My knees.  I didn't know much about running at the time, looking back I have no idea what kind of shoes I had and I'm not even sure I had internet back then...I guess I did to find C25K online, but I didn't have any idea how to find information at the time on pain and I vaguely had the idea that I had runners knee.  A few attempts more to run in pain and I gave up.  It's so sad, looking back, but I don't even know how long I went before I returned to running, but it was quite a long time.
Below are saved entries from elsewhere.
Calculated properties

Compound, Symmetry, Case, Method, Remark, Result, measured
PbGeSSe, Pm, cell parameters taken from SnGeSSe, rev-vdW-DF2, -, mean nearest-neighbour distance 2.643 Å; average distance from the Pb site to its 3 nearest neighbors 2.830 Å, -
B₅P₃As₂, R3m, biaxially strained by +2% in the (0001) plane, PBE0, -, calculated energy gap 2.5 eV, -
Li₃LaBi₂, P3̄m1, biaxially strained by -2% in the (0001) plane, r2SCAN+D3(BJ)-ATM, without LO-TO splitting, maximum zone-center phonon frequency (no LO-TO splitting) 381 1/cm, -
ordered Zr₀.₅Ti₀.₅S₂, I4̄m2, biaxially strained by -1% in the (110) plane, PET-OMat-S (machine-learned potential), -, V/N 22 Å^3/atom, -
TiCl₄, C2/c, -, optB88-vdW, -, calculated energy gap 2.2 eV, -
ordered W₀.₅Mo₀.₅SSe, Pm, "under biaxial strain of +3% in the (001) plane, other dimensions fixed", GFN1-xTB (tight binding), -, calculated energy gap 0.8 eV, "W0.5Mo0.5SSe (alloy, P63/mmc): optical gap 1.74 eV (nanostructure, UV-Vis absorbance)"
ordered SnGe₁.₅Si₀.₅N₄, Cm, biaxially strained by +0.5% in the (001) plane, PBEsol, -, calculated energy gap 1.1 eV, -
CuFePt2F12, P-1, -, PBEsol, -, max. atomic spin moment m_s 3.886 Bohr magnetons, -
ordered CaCd₀.₅Zn₀.₅S₂, P4/mmm, -, LDA, -, V/N 20 Å^3/atom, -
InAlO3, C2/m, -, HSE06@PBE, -, calculated energy gap 3.8 eV, -
TiWTe8, P422, -, PET-MAD-S 1.6 (machine-learned potential), without LO-TO splitting, maximum zone-center phonon frequency (no LO-TO splitting) 236 1/cm, -
AlB₄N₄P, R3m, -, PET-OMat-S (machine-learned potential), -, V/N 8 Å^3/atom, -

First-principles data

With transition-state theory on r2SCAN+rVV10, we obtain for the reaction Si3H8(g) → SiH(SiH3)2* + H* (dissociative adsorption) at neighbouring atoms of two dimers in one row (bare Ge and bare Ge) on clean (001) surface of silicon with 2×1 periodicity (in-plane supercell area 2.36 nm²) (remark: this method missed its lab check on barriers; a state with two lone dangling bonds may have a lower, spin-polarized form) a log10(k/s⁻¹) from the adsorbed state at 800 °C of 10.0 and a log10(k/s⁻¹) from the adsorbed state at 1000 °C of 10.4. Calculations on an In vacancy in indium phosphide (charge -2, spin 1/2, about C3v symmetry, nucleus: In with 4 P at 2.56 Å, 4.79 Å from the atom with the most spin, mean of 3 alike) with DFT-HSE06 yield an atomic spin population (Voronoi partitioning) of -0.001 electrons, an integrated s spin density inside the atomic PAW sphere of -0.001 electrons, a site-projected net spin of p character (PAW sphere) of -0.002 electrons and an integrated d spin density inside the atomic PAW sphere of 0.001 electrons.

formula & symmetry & functional & V/N [Å³/atom] & lab value \\
\hline
AgCu2AsS4 & I-4 & hybrid DFT (HSE06) & 19.9 & - \\
SrSi & No. 142 & DFT (r2SCAN) & 28.0 & SrSi (Cmcm): volume = 27.64 Å³/atom (diffraction) \\
Ag₂S₃ & No. 43 & r2SCAN+rVV10 & 22.3 & - \\
Mg25SnSe27 & I4mm & r2SCAN+rVV10 & 20.8 & - \\
ScAl₃C₃ & No. 194 & hybrid DFT (HSE06) & 11.5 & volume = 11.68 Å³/atom (diffraction) \\
Ba₄P₂S & No. 122 & DFT (r2SCAN) & 33.1 & - \\
Ra₆AgS₅ & No. 11 & r2SCAN+rVV10 & 37.0 & - \\
Bi₁₂Se₁₉ & No. 11 & r2SCAN+rVV10 & 29.6 & - \\
CoPt₂ & No. 12 & DFT (r2SCAN) & 14.1 & - \\
GeO₂ & No. 60 & hybrid DFT (HSE06) & 9.2 & GeO2 (P42/mnm): volume = 9.21 Å³/atom (diffraction) \\
Li4(BH4)(NH2)3 & I213 & hybrid DFT (HSE06) & 8.2 & volume = 8.46 Å³/atom (293 K, diffraction) \\
CdZn₂Sn₃N₆ & No. 33 & r2SCAN+rVV10 & 14.0 & - \\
Compound, Case, Theory, Remark, Shortest S_ads–Ti_surf bond distance [Å]
thiophene adsorbed on bare C54-TiSi2(001), "coverage 0.64 per nm², intact", rev-vdW-DF2, "the thin slab distorts; the surface is metastable, as it has a lower form", 2.66
H2S adsorbed on bare TiN(100), "coverage 0.86 per nm², intact", RPBE, the program warned about an electronic state, 2.93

Computed values

BaAuAs in No. 63 was studied in r2SCAN+rVV10, where its average volume per atom equals 28.8 Å³/atom.
AlTeBr₃Cl₄ in No. 147 was studied in r2SCAN+D4, where its average volume per atom equals 31.5 Å³/atom.
Within LDA, VRhSi in No. 62 is found to have an inverse absorption coefficient α⁻¹ at 30.4 nm from time-dependent density functional theory of 15.5 nm, an inverse absorption coefficient α⁻¹ at 58.4 nm from time-dependent density functional theory of 9.0 nm, a reflectance at a wavelength of 30.4 nm from time-dependent density functional theory of 0.67 % and a reflectance at a wavelength of 58.4 nm from time-dependent density functional theory of 18.6 %.
Within PBE, LiBeGe in No. 216 is found to have a calculated Eg of 0.00 eV.
Within evGW0, BaP2O6 in P212121 is found to have a calculated Eg of 9.36 eV.
Y₂ZnN₂S in No. 166 was studied in GW (G₀W₀@r2SCAN), where its calculated Eg equals 3.41 eV.
Within GW (G₀W₀@r2SCAN), NaBaIrH6 in F-43m is found to have a calculated Eg of 5.23 eV.
S₃O₈ in No. 1 was studied in the Bethe-Salpeter equation (on r2SCAN's bands, from G0W0's gap), where its calculated first bright exciton energy (based on the G0W0 gap) equals 3.73 eV.
YRhSe3 in Cmcm was studied in r2SCAN, where its mass density equals 6.91 g/cc, its E_hull (compound itself excluded from the hull) equals 53 meV per atom, its atomisation energy per atom equals 4.73 eV per atom and its Fermi-level density of states equals 0.01 per eV per atom.
Within r2SCAN, BaCu₂S₂ in No. 62 is found to have an average volume per atom of 19.2 Å³/atom. As measured, it has a volume of 19.51 Å³/atom (diffraction).
Within r2SCAN+rVV10, K₄BeSb₂ in No. 166 is found to have a mass density of 2.44 g/cc, an E_hull (compound itself excluded from the hull) of 0 meV per atom and an atomisation energy per atom of 2.36 eV per atom.
B-V₂O₅ in No. 15 was studied in r2SCAN+rVV10 (remark: without LO-TO splitting), where its highest optical phonon frequency at Γ equals 967 cm⁻¹. In experiments on V2O5 (layered V2O5 (PDF 41-1426), Pmmn), the highest zone-centre phonon is 996 cm⁻¹ (powder, operando Raman spectroscopy).
PbZrS₃ in No. 62 was studied in r2SCAN+rVV10, where its mass density equals 5.50 g/cc, its E_hull (compound itself excluded from the hull) equals -19 meV per atom and its atomisation energy per atom equals 5.03 eV per atom.
FeB-type HfSi was studied in r2SCAN, where its net magnetization equals 0.00 μB/atom.
Within r2SCAN+rVV10, Y₂Tl₂N in No. 164 is found to have a charge-current spin polarization Pj (majority spin positive) of 0.0 %, an RMS Fermi velocity vF,rms of 6.33 10⁵ m/s, a lowest plasma frequency ωp along any direction of 2.32 eV, a resistivity–MFP product of 20.4 10⁻¹⁶ Ω m², a minimum ρλ over the transport axes of 15.9 10⁻¹⁶ Ω m² and a ρλ figure of merit along the least favorable axis of 48.2 10⁻¹⁶ Ω m².
Within a Pourbaix diagram (r2SCAN, with tabulated energies of ions and oxides), CaAu₂Si₂ in No. 139 (pH: 7) is found to have a Gibbs free energy relative to the stable Pourbaix phases at 1.23 V and pH 7 of 4.64 eV per atom, a fraction of atoms, not counting oxygen and hydrogen, that pass into solution or the gas phase at pH 7 and a potential of 1.23 V of 60 % and a volume of O-bearing solid corrosion products normalized to the volume of material consumed (pH 7, 1.23 V) of 0.0.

* Pt$_{4}$CuGa [C2/m, monoclinic]: r²SCAN bandwidth of hyperbolic dispersion 0.00 eV, average imaginary part of the interband relative permittivity (800–2500 nm) 33
* LaYTi2O6 [Pmc21]: HSE06 calculated band gap 2.2 eV
* AgIn$_{6}$Bi$_{2}$ [P2$_{1}$/c, monoclinic]: r²SCAN+rVV10 g(E$_{F}$) 0.45 per eV per atom
* Sr3CaF8 [I4/mmm]: r²SCAN energy separation ΔE to the next valence band 0.00 eV
* LuNi2Be3 [P6/mmm]: r²SCAN n(Lu 5d) per atom summed over filled states 2.2, band center ε_5d − E$_{F}$ of occupied Lu states -2.70 eV, n(Lu 4f) per atom summed over filled states 14, band center ε_4f − E$_{F}$ of occupied Lu states -4.26 eV, n(Ni 3d) per atom summed over filled states 8.8, band center ε_3d − E$_{F}$ of occupied Ni states -2.28 eV
* NiRhBO5 [P-1]: HSE06 calculated energy gap for one spin direction 1.47 eV
* Sc$_{2}$Zr$_{3}$Zn$_{2}$ [R3m, rhombohedral]: r²SCAN g(E$_{F}$) 0.30 per eV per atom
* Hf$_{2}$Ni$_{5}$Ir [Pbam, orthorhombic]: r²SCAN formation energy from the elements -0.6 eV/atom
* AuU(PO$_{4}$)$_{2}$ [C2/m, monoclinic]: r²SCAN+U E above hull 39 meV/atom, crystal density 4.84 g/cm^3
* La$_{3}$IrAu$_{2}$ [C2/m, monoclinic]: r²SCAN unscreened plasma frequency 3.35 eV, root-mean-square Fermi velocity 4.83 ×10⁵ m/s, λ × ρ$_{0}$ 22.3 ×10⁻¹⁶ Ω m², minimum plasma energy ħω_p 3.28 eV, highest plasma frequency ω$_{p}$ in any direction 3.43 eV, resistivity × MFP along the best axis 20.6 ×10⁻¹⁶ Ω m²
* Zn$_{2}$NF [I-42d, tetragonal]: HSE06 calculated band gap 2.4 eV [lab value: Zn2NF (phase not stated): band gap = 2.8 eV]
* CsGaSiO$_{4}$ [P6$_{3}$, hexagonal]: r²SCAN E above hull 27 meV/atom, cohesion energy 5.33 eV/atom, crystal density 4.23 g/cm^3
* Ag$_{2}$ZnMnO$_{4}$ [P2/m, monoclinic]: r²SCAN+U bandgap pressure coefficient α$_{P}$ 3.8 meV/GPa, calculated change in band gap per unit volumetric strain -0.53 eV, calculated a$_{V}$ (lowest direct gap) -0.58 eV, d ln μ/d ln V of the magnetic moment μ 0.63, incompressibility K 140 GPa
* Cs$_{2}$KFe(CN)$_{6}$ [P2$_{1}$/c, monoclinic]: r²SCAN Pugh's ratio B/G 3.15, speed of sound (longitudinal) 3.12 km/s, transverse wave speed c$_{T}$ 1.47 km/s, Debye sound velocity v$_{D}$ 1.66 km/s, T$_{D}$ 177 K, lower limit of lattice thermal conductivity 0.43 W m-1 K-1
* TiNbSn$_{4}$ [I4/mcm, tetragonal]: r²SCAN real part ε$_{1}$ of the complex permittivity for 633 nm light 2.1, absorptive part ε$_{2}$ of the complex permittivity for 633 nm light 18
* PbEuI$_{4}$ [P2/m, monoclinic]: r²SCAN+rVV10 m$_{h}$* (∥ b) 10 m_e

Years.  I would tell people how much I missed it but that I got runners knee anytime I ran more than 25 minutes straight and that I couldn't run anymore. 

Oh.mygosh.  I'm sorry this is so long!  Who knew I had such a long story!  Let's just jump to the past few years.  After moving out to the country and finding our nitch with a wonderful homeschooling group and starting my business, that itch came back.  I wanted that feeling again.  I never forgot it and I needed to find a way to get back to running.  So...I started back up Couch to 5K again.  Interestingly enough, I never had to start ALL the way back at the awful point where I couldn't run 30 seconds without being winded.  As I ran the program again, knee pain struck again.  I am a different person than I was back then, however, and knee pain be damned, I wanted to run!  I spent hours with ice packs and icy hot slathered on my knees those first couple months.  Rey was supportive, but worried that I was pushing too much...but the alternative in my mind was quitting again. 

The knees got better, but there was always another injury.  I had a cluster of warts on my foot all summer one year (ick, sorry...darn pool), pneumonia type sickness for a couple months, fibromyalgia pain until I realized I could cure that with Vitamin D, and then came the Plantar Fasciitis.  It  seemed that no matter what I did, there was always a set back and the PF was the worst.  It arrived in January of 2012 and set me back a whole year.  The pain was out of control for most of the year and slowly got better, but I couldn't run at all until late summer of 2012.  And run I did!  I stretched and stretched, took it slow, and crosstrained.  I also cut my calories and lost some more weight, which seemed to help, and in October 2012 finally ran my first official 5K!  (oh and FINALLY a picture!)

My trusty running companion, Dallas, my 17 year old son had joined me in training in the previous past couple years.  We ran it together and it was our first race! 

What a fantastic feeling!  Hooked once again, I decided that it was time I ran the Princess Half Marathon at my favorite place in the world...Disney World!  I have been reading about it for 2 years and I am determined to find a way to be injury free and run those 13.1 miles!  The race is February 21st, 2014 and I WILL be there running!  THAT brings us up to date.  Shew!  I have lots of other thoughts on staying injury free, those are future posts, however.  I just wanted to get my running history down here as a start.

This feeling I get when I run, it's powerful and amazing and free.  It hasn't just freed my mind though, it has transformed my body as well.  I recently turned 40 and I'm healthier than I was in my 20s.  I'm strong and feel younger than I did when I was young!  I put together a side-by-side on my 40th to see how far I have come and how much running has done for me.

and more than anything, running has transformed how I feel about myself.  I told my best friend that I finally feel like my insides are starting to show on my outside!  I've always felt like I didn't look on the outside like I felt on the inside.  I feel young and strong and fun and athletic!  I'm a runner, and I'm proud to call myself that now, even after quite a few years of denying that label to myself.  I'm done denying myself, I AM a runner and I FEEL like a runner!